Nassar could be sentenced Friday in Lansing. Since Tuesday, Judge Rosemarie Aquilina has been listening to dozens of young women who were molested after seeking his help for injuries.

Aquilina started the hearing Thursday by saying Nassar had written a letter fearing that his mental health wasn’t strong enough to sit and listen to a parade of victims. He called the hearing “a media circus.”

The judge dismissed it as “mumbo jumbo.”

“Spending four or five days listening to them is minor, considering the hours of pleasure you’ve had at their expense, ruining their lives,” Aquilina said.

Nassar, 54, faces a minimum sentence of 25 to 40 years in prison for molesting girls as a doctor for Michigan State University and at his home.

He also was a team doctor at USA Gymnastics for nearly two decades. He’s already been sentenced to 60 years in federal prison for child pornography crimes.

“Dr.
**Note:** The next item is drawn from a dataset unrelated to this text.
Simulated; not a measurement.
{"formula": "YFe6Sn6", "space_group": "P6/mmm", "property": "Bader charges", "method": {"name": "r²SCAN, with Bader's analysis of the density", "program": "our DFT code", "known_error": "In our tests on over 100 crystals, our DFT code's and VASP's mean charges of an element differed by 0.01 e in the median, and by about 0.3 e at most, in perchlorates, where our DFT code's match a calculation with all the electrons."}, "notes": ["Sites are numbered by element in the order of the structure's list, and are given only where an element's atoms differ by 0.05 e or more.", "A Bader charge is not an oxidation state: in a salt it's usually smaller, and in an alloy it also counts how the atoms share the space.", "Our own script averages the atoms' charges, and gives any maximum of the density on a bond between two like atoms of a non-metal or metalloid to those atoms.", "Electrons between the atoms, as in an electride, count as an atom's unless the density has a maximum there.", "The values leave out spin–orbit coupling.", "The remaining notes are on the crystal's structure and ground state.", "r²SCAN puts the magnetic metals Cr, Fe and Co too low in energy beside many of their compounds, so one that has been made can seem unstable, most of all where that element is among its competing phases. r²SCAN puts grey tin, the reference for Sn, about 0.1 eV per atom too far below white tin, the metal (against the real difference in Mehl et al., arXiv:2010.07168). So a metal's formation energy can be about 0.1 eV too high for each Sn atom, as our fit to measured intermetallics also finds, with a wide scatter. That changes its energy above the hull only where elemental Sn is a competing phase.", "r²SCAN can give a metal moments that are too large, or that the real one lacks, and can choose the wrong order."], "values": {"mean_charges_e": {"Y": 1.52, "Fe": 0.01, "Sn": -0.26}, "charges_of_unlike_sites_e": {"Sn1": -0.52, "Sn2": 0.0, "Sn3": -0.27}, "mean_basin_volumes_Å3": {"Y": 15.4, "Fe": 13.7, "Sn": 21.7}}, "structure": {"cell": {"a": 5.421, "c": 8.954}, "sites": [["Y", "1a", 0, 0, 0], ["Fe", "6i", 0.5, 0, 0.2474], ["Sn", "2c", "1/3", "2/3", 0], ["Sn", "2d", "1/3", "2/3", 0.5], ["Sn", "2e", 0, 0, 0.3367]], "relaxed_in": "r²SCAN", "starting_structure": "a guess, made by putting other elements into another crystal's structure, and relaxing or resizing it with learned potentials"}, "ground_state": {"method": "r²SCAN", "program": "our DFT code", "energy_above_hull_meV_per_atom": 71, "magnetic_order": "antiferromagnetic"}, "run_times": {"this_property": ["Our DFT code, r²SCAN single point with Bader charges (13 atoms, 486 k-points, spin-polarised): 92 s on 16 vCPUs (Intel Xeon)."]}}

Nassar was not a doctor,” Maroney said in a statement read by a prosecutor (Maroney’s statement was previously posted in the fall). “He left scars on my psyche that may never go away.”

USA Gymnastics in 2016 reached a financial settlement with Maroney that barred her from making disparaging remarks. But the organization this week said it would not seek any money for her “brave statements.”

A 2000 Olympian, Jamie Dantzscher, looked at Nassar and said, “How dare you ask any of us for forgiveness.”

“Your days of manipulation are over,” she said. “We have a voice. We have the power now.”

Nassar wasn’t the only target. Victims also criticized Michigan State and USA Gymnastics.

Michigan State President Lou Anna Simon attended part of the session Wednesday. The school is being sued by dozens of women, who say campus officials wrote off complaints about the popular doctor.

“Guess what? You’re a coward, too,” current student and former gymnast Lindsey Lemke said Thursday, referring to Simon.

The judge has been praising each speaker and criticizing Nassar.

It’s “about their control over other human beings and feeling like God and they can do anything,” Aquilina said of sex offenders.

On Jan. 31, Nassar will get another sentence for sexual assaults at a Lansing-area gymnastics club in a different county.